Don’t Tell Me What To Do
It seem every time I turn around, someone is telling me what to do. I’m supposed to use some sort of “clear” detergent for my clothes; a particular type of soap for my dishes; PETA tries to tell me what to wear and what not to eat; Michelle Obama is telling what to eat and how much I should exercise; the government is telling me what kind of light bulbs I have to use; local governments are telling me what I should use to carry my groceries; the fed is requiring me to buy health insurance; if I was an employer, they’d tell me what health insurance I have to provide to my employees regardless of my conscience; and, there’s, of course, Mr. President telling me what I should drive. Well, when I become a Tibetan monk and practice self-immolation, maybe then I’ll buy a Chevy Volt. Until then, I’ll stick with my gas-guzzler.
Well, being the obstinate Brooklyn gal I am, I’ll go kicking and screaming before I adhere to any of this nonsense. Yes, I eat well and exercise daily but not because Mrs. Obama is telling me to. I don’t wear a fur coat because it doesn’t get that cold here but I do have two fur scarves that I love. I do use reusable bags for my groceries not because my local government is in the midst of banning plastic bags but because I liked the idea of getting $.05 off my bill for using them. I use “clear” detergents not because they’re good for the environment because I’ve got a nose like a bloodhound and I’m very particular about how my clothes smell after washing them. I carry health insurance not because the government is trying to force me to buy it, but because it’s a smart thing to do. Well, light bulbs… we’re not going to have much choice about those pretty soon. But I’m not going to like it even though they will save me money.

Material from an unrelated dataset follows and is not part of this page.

0.1777], ["C", 0.3333, 0.6667, 0.1777], ["C", 0.3333, 0.1667, 0.1777], ["C", 0.5, 0.5, 0.1777], ["C", 0.6667, 0.8333, 0.1777], ["C", 0.5, 1.0, 0.1777], ["C", 0.6667, 0.3333, 0.1777], ["C", 0.8333, 0.6667, 0.1777], ["C", 0.8333, 0.1667, 0.1777], ["Si", 1.0, 0.5, 0.2188], ["Si", 0.1667, 0.8333, 0.2188], ["Si", 0.0, 0.0, 0.2188], ["Si", 0.1667, 0.3333, 0.2188], ["Si", 0.3333, 0.6667, 0.2188], ["Si", 0.3333, 0.1667, 0.2188], ["Si", 0.5, 0.5, 0.2188], ["Si", 0.6667, 0.8333, 0.2188], ["Si", 0.5, 1.0, 0.2188], ["Si", 0.6667, 0.3333, 0.2188], ["Si", 0.8333, 0.6667, 0.2188], ["Si", 0.8333, 0.1667, 0.2188], ["C", 0.1667, 0.6667, 0.2325], ["C", 0.3333, 0.0, 0.2325], ["C", 0.1667, 0.1667, 0.2325], ["C", 0.3333, 0.5, 0.2325], ["C", 0.5, 0.8333, 0.2325], ["C", 0.5, 0.3333, 0.2325], ["C", 0.6667, 0.6667, 0.2325], ["C", 0.8333, 0.0, 0.2325], ["C", 0.6667, 0.1667, 0.2325], ["C", 0.8333, 0.5, 0.2325], ["C", 0.0, 0.8333, 0.2325], ["C", 0.0, 0.3333, 0.2325], ["H", 0.1667, 0.6667, 0.2558], ["H", 0.3333, 0.0, 0.2558], ["H", 0.1667, 0.1667, 0.2558], ["H", 0.3333, 0.5, 0.2558], ["H", 0.5, 0.8333, 0.2558], ["H", 0.5, 0.3333, 0.2558], ["H", 0.6667, 0.6667, 0.2558], ["H", 0.8333, 0.0, 0.2558], ["H", 0.6667, 0.1667, 0.2558], ["H", 0.8333, 0.5, 0.2558], ["H", 0.0, 0.8333, 0.2558], ["H", 0.0, 0.3333, 0.2558], ["O", 0.3243, 0.6575, 0.6316], ["La", 0.5085, 0.275, 0.8544], ["O", 0.5047, 0.9907, 0.6313], ["La", 0.6699, 0.11, 0.7084], ["O", 0.3485, 0.491, 0.6892], ["Ga", 0.8784, 0.8473, 0.6521], ["N", 0.7981, 0.7451, 0.7873], ["O", 0.039, 0.3034, 0.7089], ["N", 0.0945, 0.103, 0.8576], ["O", 0.5445, 0.2221, 0.6922], ["O", 0.2682, 0.352, 0.7512], ["O", 0.0716, 0.2894, 0.8072], ["La", 0.3457, 0.7746, 0.7366], ["O", 0.3689, 0.0284, 0.8421], ["O", 0.175, 0.8359, 0.6319], ["N", 0.1335, 0.5418, 0.7536], ["La", 0.6893, 0.8863, 0.777], ["La", 0.8273, 0.5026, 0.6637], ["O", 0.7453, 0.7868, 0.9131], ["O", 0.6287, 0.5227, 0.8307], ["O", 0.3329, 0.6642, 0.965], ["La", 0.1492, 0.9042, 0.8655], ["N", 0.2196, 0.1496, 0.7023], ["O", 0.3188, 0.8123, 0.8892], ["O", 0.0945, 0.9135, 0.9108], ["La", 0.1196, 0.6644, 0.9289], ["O", 0.8871, 0.5244, 0.9046], ["O", 0.4364, 0.0365, 0.7417], ["Ga", 0.814, 0.6152, 0.8124], ["O", 0.3744, 0.5722, 0.8301], ["O", 0.3443, 0.8215, 0.7978], ["N", 0.3144, 0.9224, 0.6864], ["O", 0.66, 0.3481, 0.6318], ["La", 0.0227, 0.2147, 0.7581], ["Ga", 0.2357, 0.3326, 0.7114], ["La", 0.7613, 0.6499, 0.7262], ["O", 0.3212, 0.1546, 0.9635], ["O", 0.1657, 0.3272, 0.9656], ["La", 0.354, 0.0487, 0.7891], ["O", 0.586, 0.7624, 0.8693], ["Ga", 0.0538, 0.4838, 0.7153], ["La", 0.5098, 0.8176, 0.92], ["O", 0.8469, 0.6788, 0.6301], ["O", 0.6639, 0.8398, 0.965], ["N", 0.9819, 0.2099, 0.9069], ["O", 0.9963, 0.4975, 0.6294], ["La", 0.8259, 0.2472, 0.8224], ["O", 0.2915, 0.5419, 0.9137], ["Ga", 0.8242, 0.8304, 0.9494], ["La", 0.7843, 0.2534, 0.9172], ["Ga", 0.001, 0.1738, 0.9451], ["O", 0.6507, 0.5751, 0.6838], ["O", 0.6538, 0.3285, 0.9634], ["La", 0.6678, 0.5215, 0.9246], ["O", 0.8997, 0.0225, 0.6773], ["O", 0.5, 0.5211, 0.6302], ["O", 0.9418, 0.6782, 0.8456], ["Ga", 0.0174, 0.9907, 0.7046], ["O", 0.6619, 0.026, 0.8947], ["N", 0.905, 0.9546, 0.74], ["N", 0.996, 0.0063, 0.9624], ["N", 0.1784, 0.8354, 0.9638], ["Ga", 0.914, 0.5141, 0.8652], ["O", 0.0028, 0.4889, 0.9636], ["O", 0.5058, 0.0152, 0.9622], ["O", 0.0088, 0.0051, 0.6291], ["O", 0.7008, 0.8321, 0.6323], ["Ga", 0.9868, 0.59, 0.7603], ["O", 0.5398, 0.2405, 0.9109], ["Ga", 0.7089, 0.3339, 0.7712], ["La", 0.4399, 0.344, 0.6636], ["O", 0.117, 0.0436, 0.7892], ["Ga", 0.9776, 0.8814, 0.7699], ["Ga", 0.487, 0.1672, 0.9469], ["O", 0.5659, 0.8705, 0.7099], ["La", 0.8414, 0.9717, 0.8769], ["N", 0.114, 0.5923, 0.6814], ["Ga", 0.3157, 0.4943, 0.9495], ["Ga", 0.1498, 0.1693, 0.8202], ["La", 0.185, 0.3605, 0.8766], ["Ga", 0.1259, 0.7782, 0.6767], ["O", 0.7187, 0.9996, 0.8254], ["O", 0.4562, 0.4381, 0.8808], ["O", 0.4818, 0.4958, 0.9629], ["La", 0.4709, 0.873, 0.846], ["O", 0.7519, 0.3283, 0.8617], ["O", 0.8418, 0.1703, 0.9643], ["N", 0.1586, 0.3328, 0.636], ["O", 0.0509, 0.4677, 0.8526], ["O", 0.0774, 0.7905, 0.7565], ["La", 0.4633, 0.4718, 0.7831], ["Ga", 0.5239, 0.5854, 0.8537], ["Ga", 0.1446, 0.9716, 0.9478], ["O", 0.3385, 0.1455, 0.6309], ["O", 0.7751, 0.2032, 0.7572], ["Ga", 0.1568, 0.5034, 0.6499], ["O", 0.5996, 0.217, 0.8031], ["N", 0.9633, 0.802, 0.6852], ["La", 0.515, 0.7102, 0.6668], ["O", 0.3506, 0.2681, 0.8142], ["N", 0.8216, 0.6629, 0.9617], ["O", 0.4914, 0.6925, 0.7632], ["O", 0.6144, 0.4215, 0.7551], ["Ga", 0.351, 0.9894, 0.6479], ["La", 0.1824, 0.5664, 0.8063], ["Ga", 0.9912, 0.1597, 0.6484], ["O", 0.837, 0.166, 0.6316], ["O", 0.8816, 0.5052, 0.7233], ["N", 0.8735, 0.4884, 0.7932], ["Ga", 0.3582, 0.088, 0.7092]]}, "definitions": "The barrier for holes is the channel's valence edge less the insulator's, and that for electrons is the insulator's conduction edge less the channel's. By our own rule, the glass's valence edge passes over one filled level for every 20 anions, which in oxides usually puts it 0.2 to 0.7 eV under the highest, and with nitrogen can put it further. Its conduction edge passes over up to as many empty levels that are spread over fewer than ten atoms.", "run_times": ["r²SCAN and HSE06 on the channel's crystal (8 atoms): 8 s on 16 vCPUs (Intel Xeon).", "melt, quench and vibrations of the glass with PET-MAD, 6 runs (104 atoms): 1,537 to 4,148 s each on 4 vCPUs (AMD EPYC).", "r²SCAN relaxation of the glass in the DFT code, 6 runs (104 atoms): 262 to 788 s each on 16 vCPUs (Intel Xeon).", "levels of the glass in the DFT code, once with HSE06 and twice with dielectric-dependent PBE0, 6 runs (104 atoms): 551 to 705 s each on 16 vCPUs (Intel Xeon).", "melt and quench of the insulator on the channel with PET-MAD, 10 runs (278 atoms): 1,069 to 2,446 s each on 16 vCPUs (AMD EPYC).", "r²SCAN relaxation of the stack in the DFT code, 10 runs (374 atoms): 213 to 881 s each on 16 vCPUs (Intel Xeon)."]}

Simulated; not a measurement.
{"formula": "LaIrSb", "space_group": "I4_1md", "property": "Bader charges", "method": {"name": "r²SCAN+rVV10, with Bader's analysis of the density", "program": "our DFT code", "known_error": "In our tests on over 100 crystals, our DFT code's and VASP's mean charges of an element differed by 0.01 e in the median, and by about 0.3 e at most, in perchlorates, where our DFT code's match a calculation with all the electrons."}, "notes": ["A Bader charge is not an oxidation state: in a salt it's usually smaller, and in an alloy it also counts how the atoms share the space.", "Our own script averages the atoms' charges, and gives any maximum of the density on a bond between two like atoms of a non-metal or metalloid to those atoms.", "Electrons between the atoms, as in an electride, count as an atom's unless the density has a maximum there.", "The values leave out spin–orbit coupling."], "caution": "The crystal's structure or ground state is in some doubt; see the notes after the results.", "structure": {"cell": {"a": 4.266, "c": 16.421}, "sites": [["La", "4a", 0, 0, 0], ["Ir", "4a", 0, 0, 0.4331], ["Sb", "4a", 0, 0, 0.591]], "relaxed_in": "r²SCAN+rVV10", "starting_structure": "a calculated one from the Alexandria database"}, "values": {"mean_charges_e": {"La": 1.62, "Ir": -1.3, "Sb": -0.32}, "mean_basin_volumes_Å3": {"La": 21.8, "Ir": 27.0, "Sb": 26.0}}, "ground_state": {"method": "r²SCAN+rVV10", "program": "our DFT code", "energy_above_hull_meV_per_atom": 69, "magnetic_order": "none"}, "notes_on_the_results": {"notes": ["The remaining notes are on the crystal's structure and ground state.", "Another structure of this formula, one from the Materials Project in space group Pnma, lies 35 meV per atom below the crystal."]}, "run_times": {"this_property": ["Our DFT code, r²SCAN+rVV10 single point with Bader charges (6 atoms, 576 k-points): 38 s on 4 vCPUs (Intel Xeon)."]}}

All this came to mind while I was watching Bill O’Reilly interview the Director of Public Citizens’ Energy Program, Tyson Slocum. Of course he’s got his little talking points about how the government should spend billions of more dollars on “green” technology and alternative energy sources.
Mr. Slocum begins the interview with the bold statement, “We have to start with the notion that we will never have cheap gas again” and then proceeded from there based on his false premise.
Mr. Slocum, if we accept your notion that we’ll never have cheap gas again, it’s because our President won’t allow drilling, he refused to permit the Keystone pipeline from Canada and the EPA has a stranglehold on the construction of new refineries, just to name a few.
No matter how O’Reilly tried to question him on why the government rather than private companies should be involved with all this, Mr. Slocum was unable to point to one successful government venture into alternative energy. He didn’t have an argument when faced with the fact that wind farms here in thePacific Northwest – built with government subsidies and maintained with tax credits – are now getting paid to shut down because of an oversupply of renewable power. How does that make any sense?
I’ve written on more than one occasion about the Fisker Karma$100,000 automobile which isn’t quite on the scale of the Solyndra debacle but it still involves a whole lot of taxpayer money. Well, the 4-wheeled fiasco broke down after Consumer Reports bought the car but before it could even do its testing and reviewing.
I don’t like anyone telling me what to do and I sure as hell don’t like the government doing it. Stay the hell out of my garage, my shopping cart, my kitchen and my closet!
I don’t get it, but if you do, God bless you.